• Task brief
Take the data below and extract the lines from the one with "-42.46 cm⁻¹ | - |" to the one with "Al2InGaO6 (aluminum indium", inclusive, exactly as written.

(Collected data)

----

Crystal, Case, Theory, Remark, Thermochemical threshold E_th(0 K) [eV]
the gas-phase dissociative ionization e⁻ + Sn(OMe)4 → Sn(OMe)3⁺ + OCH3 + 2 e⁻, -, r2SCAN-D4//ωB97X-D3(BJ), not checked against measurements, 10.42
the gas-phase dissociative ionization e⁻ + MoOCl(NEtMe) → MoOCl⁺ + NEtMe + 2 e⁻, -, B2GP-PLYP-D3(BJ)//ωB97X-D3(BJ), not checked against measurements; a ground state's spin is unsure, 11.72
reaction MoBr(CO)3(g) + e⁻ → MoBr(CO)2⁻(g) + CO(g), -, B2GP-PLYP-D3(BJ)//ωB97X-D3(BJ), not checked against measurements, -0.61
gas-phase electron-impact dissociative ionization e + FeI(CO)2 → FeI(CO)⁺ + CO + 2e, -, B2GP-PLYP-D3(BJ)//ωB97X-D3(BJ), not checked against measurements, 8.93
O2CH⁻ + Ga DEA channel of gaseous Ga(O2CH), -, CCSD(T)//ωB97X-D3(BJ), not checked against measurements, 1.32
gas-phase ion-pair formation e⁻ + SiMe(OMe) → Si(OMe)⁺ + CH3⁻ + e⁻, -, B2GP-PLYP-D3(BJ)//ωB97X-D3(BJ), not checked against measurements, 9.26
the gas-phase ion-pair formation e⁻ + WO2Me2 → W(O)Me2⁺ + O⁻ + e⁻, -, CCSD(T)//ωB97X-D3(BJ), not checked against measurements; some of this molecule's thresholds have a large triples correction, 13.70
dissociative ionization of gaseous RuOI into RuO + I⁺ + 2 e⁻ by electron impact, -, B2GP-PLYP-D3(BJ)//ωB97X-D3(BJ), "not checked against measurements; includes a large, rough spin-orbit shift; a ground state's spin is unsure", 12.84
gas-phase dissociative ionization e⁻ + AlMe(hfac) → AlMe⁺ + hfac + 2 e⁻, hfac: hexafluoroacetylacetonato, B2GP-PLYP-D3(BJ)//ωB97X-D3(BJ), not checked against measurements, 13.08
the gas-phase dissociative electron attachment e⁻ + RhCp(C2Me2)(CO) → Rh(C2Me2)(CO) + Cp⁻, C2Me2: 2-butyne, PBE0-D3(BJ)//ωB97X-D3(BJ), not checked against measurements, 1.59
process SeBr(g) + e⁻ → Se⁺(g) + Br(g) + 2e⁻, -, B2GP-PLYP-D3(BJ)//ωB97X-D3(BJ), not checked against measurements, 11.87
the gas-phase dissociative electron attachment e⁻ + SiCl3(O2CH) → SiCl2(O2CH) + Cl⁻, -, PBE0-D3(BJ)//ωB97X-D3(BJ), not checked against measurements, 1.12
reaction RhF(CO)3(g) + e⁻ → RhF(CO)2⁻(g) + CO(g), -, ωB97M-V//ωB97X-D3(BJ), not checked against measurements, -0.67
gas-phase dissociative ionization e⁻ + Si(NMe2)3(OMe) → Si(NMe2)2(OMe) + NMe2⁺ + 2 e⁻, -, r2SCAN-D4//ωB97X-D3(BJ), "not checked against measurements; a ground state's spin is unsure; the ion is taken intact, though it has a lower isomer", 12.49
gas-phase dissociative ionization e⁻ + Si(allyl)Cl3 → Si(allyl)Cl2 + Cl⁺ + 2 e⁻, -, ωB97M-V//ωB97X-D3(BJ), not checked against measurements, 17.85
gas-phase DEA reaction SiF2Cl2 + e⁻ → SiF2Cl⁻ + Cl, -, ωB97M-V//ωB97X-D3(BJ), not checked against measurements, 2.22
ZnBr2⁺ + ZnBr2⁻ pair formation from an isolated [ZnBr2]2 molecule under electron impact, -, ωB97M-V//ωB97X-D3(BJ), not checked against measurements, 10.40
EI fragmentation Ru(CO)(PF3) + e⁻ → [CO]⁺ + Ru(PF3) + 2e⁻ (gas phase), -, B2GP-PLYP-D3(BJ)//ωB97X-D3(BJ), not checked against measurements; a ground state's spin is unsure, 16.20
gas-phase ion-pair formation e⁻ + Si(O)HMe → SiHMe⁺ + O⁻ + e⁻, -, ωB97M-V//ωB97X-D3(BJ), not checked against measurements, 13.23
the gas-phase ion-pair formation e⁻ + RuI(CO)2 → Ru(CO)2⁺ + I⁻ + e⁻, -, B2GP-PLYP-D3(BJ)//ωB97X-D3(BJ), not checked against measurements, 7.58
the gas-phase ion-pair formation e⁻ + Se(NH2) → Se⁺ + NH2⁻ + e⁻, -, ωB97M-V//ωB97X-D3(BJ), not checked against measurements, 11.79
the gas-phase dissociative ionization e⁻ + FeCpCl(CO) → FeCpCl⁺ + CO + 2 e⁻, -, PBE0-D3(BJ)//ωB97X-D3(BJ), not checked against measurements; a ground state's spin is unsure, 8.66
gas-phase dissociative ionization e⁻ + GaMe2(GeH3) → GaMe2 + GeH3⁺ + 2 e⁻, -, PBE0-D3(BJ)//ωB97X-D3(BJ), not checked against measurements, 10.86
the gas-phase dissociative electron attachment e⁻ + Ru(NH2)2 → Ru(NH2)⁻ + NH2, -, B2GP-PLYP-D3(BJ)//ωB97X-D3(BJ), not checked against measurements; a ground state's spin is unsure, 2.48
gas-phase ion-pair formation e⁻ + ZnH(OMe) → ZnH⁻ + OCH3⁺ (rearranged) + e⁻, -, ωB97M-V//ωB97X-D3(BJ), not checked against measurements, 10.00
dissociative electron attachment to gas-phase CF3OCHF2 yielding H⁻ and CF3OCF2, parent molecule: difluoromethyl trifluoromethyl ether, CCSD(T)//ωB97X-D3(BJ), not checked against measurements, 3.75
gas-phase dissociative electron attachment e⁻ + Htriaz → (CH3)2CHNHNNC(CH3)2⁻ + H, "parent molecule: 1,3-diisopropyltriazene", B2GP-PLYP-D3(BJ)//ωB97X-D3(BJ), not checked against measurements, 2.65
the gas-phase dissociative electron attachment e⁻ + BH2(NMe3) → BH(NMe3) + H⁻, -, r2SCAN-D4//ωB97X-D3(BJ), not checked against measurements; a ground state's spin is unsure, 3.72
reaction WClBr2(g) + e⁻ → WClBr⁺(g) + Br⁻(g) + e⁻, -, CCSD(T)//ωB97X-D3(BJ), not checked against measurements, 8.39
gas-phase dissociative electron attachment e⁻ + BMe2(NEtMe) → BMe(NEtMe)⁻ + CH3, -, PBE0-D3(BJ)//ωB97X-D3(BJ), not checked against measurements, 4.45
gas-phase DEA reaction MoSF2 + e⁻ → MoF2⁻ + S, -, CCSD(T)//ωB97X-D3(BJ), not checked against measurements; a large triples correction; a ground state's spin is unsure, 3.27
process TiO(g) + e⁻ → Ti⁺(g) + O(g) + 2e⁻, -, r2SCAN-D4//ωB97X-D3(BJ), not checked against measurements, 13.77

----

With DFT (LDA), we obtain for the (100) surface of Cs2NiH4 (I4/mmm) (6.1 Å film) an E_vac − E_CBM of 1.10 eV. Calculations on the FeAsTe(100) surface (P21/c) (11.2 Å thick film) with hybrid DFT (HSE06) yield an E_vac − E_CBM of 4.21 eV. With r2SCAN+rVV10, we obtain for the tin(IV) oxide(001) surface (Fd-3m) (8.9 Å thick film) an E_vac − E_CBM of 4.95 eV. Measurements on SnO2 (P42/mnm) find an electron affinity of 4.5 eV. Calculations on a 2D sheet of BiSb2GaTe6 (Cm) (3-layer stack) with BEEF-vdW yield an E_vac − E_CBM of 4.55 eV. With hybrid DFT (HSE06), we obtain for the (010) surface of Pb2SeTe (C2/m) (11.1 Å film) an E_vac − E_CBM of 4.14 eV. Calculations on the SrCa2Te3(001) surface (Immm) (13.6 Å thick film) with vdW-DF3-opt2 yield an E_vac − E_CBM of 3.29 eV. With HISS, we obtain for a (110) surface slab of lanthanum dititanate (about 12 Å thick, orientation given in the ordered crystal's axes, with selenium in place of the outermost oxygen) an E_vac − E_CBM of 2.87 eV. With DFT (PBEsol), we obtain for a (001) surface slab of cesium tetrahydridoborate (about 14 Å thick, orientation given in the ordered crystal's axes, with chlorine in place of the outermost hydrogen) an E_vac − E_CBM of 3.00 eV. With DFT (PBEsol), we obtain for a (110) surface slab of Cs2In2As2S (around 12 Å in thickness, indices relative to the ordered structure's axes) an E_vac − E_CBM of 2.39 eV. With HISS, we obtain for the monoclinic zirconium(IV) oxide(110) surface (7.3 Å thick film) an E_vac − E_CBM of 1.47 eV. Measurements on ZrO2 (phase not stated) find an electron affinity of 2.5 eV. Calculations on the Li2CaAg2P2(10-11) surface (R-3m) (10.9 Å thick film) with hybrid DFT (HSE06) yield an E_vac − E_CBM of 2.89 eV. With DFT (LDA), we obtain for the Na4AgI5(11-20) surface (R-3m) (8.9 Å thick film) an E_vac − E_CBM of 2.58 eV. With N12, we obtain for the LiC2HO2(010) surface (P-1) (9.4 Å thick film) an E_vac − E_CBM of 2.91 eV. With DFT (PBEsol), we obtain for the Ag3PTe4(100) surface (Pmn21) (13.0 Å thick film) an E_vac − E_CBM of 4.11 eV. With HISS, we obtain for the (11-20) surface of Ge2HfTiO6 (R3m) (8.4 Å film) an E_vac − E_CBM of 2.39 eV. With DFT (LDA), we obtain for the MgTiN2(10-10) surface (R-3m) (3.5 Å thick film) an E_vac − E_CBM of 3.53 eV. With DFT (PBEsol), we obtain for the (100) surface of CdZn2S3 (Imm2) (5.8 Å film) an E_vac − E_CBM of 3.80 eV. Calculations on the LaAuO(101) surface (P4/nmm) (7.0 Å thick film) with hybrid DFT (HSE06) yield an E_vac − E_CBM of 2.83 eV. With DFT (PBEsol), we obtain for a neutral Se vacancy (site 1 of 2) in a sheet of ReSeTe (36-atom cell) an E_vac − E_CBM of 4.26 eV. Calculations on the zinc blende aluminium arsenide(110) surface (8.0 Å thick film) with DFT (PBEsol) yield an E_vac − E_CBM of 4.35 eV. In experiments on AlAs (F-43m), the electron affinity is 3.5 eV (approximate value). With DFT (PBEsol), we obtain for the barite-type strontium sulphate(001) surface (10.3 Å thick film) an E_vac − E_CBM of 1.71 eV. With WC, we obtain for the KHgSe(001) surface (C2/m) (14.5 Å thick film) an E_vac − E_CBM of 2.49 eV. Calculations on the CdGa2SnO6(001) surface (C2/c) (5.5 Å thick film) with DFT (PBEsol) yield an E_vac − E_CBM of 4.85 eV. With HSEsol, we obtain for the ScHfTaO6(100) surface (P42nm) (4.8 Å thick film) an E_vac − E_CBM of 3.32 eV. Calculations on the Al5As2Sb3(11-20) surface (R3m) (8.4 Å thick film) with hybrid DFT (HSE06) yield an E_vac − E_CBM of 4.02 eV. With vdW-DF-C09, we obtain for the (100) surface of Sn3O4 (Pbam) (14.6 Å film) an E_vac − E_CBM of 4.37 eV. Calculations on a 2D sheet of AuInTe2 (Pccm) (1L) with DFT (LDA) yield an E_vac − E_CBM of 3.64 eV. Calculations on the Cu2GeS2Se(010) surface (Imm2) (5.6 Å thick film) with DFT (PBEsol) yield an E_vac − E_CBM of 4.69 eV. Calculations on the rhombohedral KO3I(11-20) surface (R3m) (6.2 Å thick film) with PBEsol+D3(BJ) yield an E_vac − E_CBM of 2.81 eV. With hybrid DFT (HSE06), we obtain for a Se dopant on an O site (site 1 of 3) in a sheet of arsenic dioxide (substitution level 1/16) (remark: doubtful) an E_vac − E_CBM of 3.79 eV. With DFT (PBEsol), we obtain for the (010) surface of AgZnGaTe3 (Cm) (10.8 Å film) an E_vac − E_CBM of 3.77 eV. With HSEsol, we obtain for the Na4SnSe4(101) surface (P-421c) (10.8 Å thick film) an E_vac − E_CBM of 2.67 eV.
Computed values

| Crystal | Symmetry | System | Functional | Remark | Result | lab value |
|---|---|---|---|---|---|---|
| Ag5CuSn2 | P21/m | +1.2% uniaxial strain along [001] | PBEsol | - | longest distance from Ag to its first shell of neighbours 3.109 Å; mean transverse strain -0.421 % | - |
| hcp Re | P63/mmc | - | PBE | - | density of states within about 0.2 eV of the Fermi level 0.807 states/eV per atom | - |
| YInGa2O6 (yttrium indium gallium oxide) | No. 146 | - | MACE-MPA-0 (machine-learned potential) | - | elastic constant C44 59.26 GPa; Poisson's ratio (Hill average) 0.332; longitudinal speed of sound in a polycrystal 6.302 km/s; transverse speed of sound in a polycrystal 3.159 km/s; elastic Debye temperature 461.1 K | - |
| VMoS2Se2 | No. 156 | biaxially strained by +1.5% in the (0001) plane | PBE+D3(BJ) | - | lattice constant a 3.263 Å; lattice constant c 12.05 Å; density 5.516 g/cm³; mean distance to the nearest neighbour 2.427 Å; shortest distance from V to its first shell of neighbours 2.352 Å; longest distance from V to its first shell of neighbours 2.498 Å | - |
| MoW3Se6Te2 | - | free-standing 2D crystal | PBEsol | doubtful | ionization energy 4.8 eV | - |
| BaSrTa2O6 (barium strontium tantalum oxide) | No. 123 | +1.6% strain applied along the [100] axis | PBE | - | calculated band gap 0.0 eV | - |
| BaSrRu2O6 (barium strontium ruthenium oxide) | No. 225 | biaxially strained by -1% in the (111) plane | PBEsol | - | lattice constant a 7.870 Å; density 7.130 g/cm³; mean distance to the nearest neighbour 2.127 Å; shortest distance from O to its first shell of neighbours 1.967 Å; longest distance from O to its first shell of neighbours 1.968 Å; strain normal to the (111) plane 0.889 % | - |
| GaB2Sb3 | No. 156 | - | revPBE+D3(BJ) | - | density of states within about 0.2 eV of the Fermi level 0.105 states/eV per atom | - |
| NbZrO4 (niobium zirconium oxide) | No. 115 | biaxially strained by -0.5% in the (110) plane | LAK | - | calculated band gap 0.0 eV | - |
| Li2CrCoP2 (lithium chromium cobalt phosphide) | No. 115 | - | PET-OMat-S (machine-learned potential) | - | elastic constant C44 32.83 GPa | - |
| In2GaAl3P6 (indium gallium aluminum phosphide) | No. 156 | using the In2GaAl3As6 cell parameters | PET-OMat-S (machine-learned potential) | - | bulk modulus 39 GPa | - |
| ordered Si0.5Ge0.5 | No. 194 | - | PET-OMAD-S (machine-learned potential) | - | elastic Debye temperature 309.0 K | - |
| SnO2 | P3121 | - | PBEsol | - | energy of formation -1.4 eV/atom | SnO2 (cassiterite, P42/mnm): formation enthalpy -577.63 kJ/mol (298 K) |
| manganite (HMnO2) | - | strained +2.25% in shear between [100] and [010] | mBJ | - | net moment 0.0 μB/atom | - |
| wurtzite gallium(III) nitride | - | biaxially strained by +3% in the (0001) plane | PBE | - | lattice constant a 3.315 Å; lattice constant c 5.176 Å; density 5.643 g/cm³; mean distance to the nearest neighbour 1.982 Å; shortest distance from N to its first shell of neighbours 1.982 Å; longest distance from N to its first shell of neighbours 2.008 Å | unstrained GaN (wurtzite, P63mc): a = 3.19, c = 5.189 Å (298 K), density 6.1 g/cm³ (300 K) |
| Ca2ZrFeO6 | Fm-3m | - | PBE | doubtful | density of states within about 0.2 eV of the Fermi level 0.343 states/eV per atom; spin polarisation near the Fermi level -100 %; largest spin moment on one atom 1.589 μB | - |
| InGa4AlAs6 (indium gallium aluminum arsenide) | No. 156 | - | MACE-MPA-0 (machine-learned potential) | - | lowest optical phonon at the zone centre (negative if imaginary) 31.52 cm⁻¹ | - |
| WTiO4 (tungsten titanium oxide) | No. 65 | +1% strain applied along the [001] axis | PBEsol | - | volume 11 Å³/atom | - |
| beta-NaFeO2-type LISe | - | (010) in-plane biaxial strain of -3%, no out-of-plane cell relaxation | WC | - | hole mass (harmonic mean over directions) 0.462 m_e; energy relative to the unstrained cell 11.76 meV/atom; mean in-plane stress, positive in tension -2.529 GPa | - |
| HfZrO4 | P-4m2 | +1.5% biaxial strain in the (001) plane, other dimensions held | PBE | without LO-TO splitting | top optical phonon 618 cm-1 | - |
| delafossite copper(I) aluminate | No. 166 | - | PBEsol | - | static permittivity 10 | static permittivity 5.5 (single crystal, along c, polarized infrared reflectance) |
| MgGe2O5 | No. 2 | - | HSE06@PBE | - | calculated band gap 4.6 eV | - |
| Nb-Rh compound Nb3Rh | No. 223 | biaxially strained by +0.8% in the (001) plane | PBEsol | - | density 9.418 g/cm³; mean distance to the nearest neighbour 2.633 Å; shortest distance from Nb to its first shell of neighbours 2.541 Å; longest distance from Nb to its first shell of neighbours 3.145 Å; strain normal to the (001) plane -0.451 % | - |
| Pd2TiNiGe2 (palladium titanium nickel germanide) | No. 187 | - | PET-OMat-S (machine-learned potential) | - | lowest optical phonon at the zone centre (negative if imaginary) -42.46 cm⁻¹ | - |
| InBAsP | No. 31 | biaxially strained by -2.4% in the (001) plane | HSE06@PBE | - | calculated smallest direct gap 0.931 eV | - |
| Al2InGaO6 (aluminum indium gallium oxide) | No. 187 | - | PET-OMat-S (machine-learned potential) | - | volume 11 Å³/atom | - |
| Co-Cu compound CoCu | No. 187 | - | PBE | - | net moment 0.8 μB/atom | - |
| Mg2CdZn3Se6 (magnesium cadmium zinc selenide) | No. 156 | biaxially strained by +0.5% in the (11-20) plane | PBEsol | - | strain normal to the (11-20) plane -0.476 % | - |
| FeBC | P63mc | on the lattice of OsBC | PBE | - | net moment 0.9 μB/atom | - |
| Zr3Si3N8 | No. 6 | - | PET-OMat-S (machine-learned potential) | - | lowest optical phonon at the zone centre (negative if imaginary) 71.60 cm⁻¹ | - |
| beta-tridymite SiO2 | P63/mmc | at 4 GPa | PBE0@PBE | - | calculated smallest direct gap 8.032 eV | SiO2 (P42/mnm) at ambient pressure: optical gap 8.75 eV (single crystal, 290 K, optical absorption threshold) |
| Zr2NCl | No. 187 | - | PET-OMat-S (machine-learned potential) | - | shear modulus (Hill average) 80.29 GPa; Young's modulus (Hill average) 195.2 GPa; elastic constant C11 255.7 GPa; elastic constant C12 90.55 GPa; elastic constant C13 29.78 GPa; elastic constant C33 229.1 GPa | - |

----

• Result below
| Pd2TiNiGe2 (palladium titanium nickel germanide) | No. 187 | - | PET-OMat-S (machine-learned potential) | - | lowest optical phonon at the zone centre (negative if imaginary) -42.46 cm⁻¹ | - |
| InBAsP | No. 31 | biaxially strained by -2.4% in the (001) plane | HSE06@PBE | - | calculated smallest direct gap 0.931 eV | - |
| Al2InGaO6 (aluminum indium gallium oxide) | No. 187 | - | PET-OMat-S (machine-learned potential) | - | volume 11 Å³/atom | - |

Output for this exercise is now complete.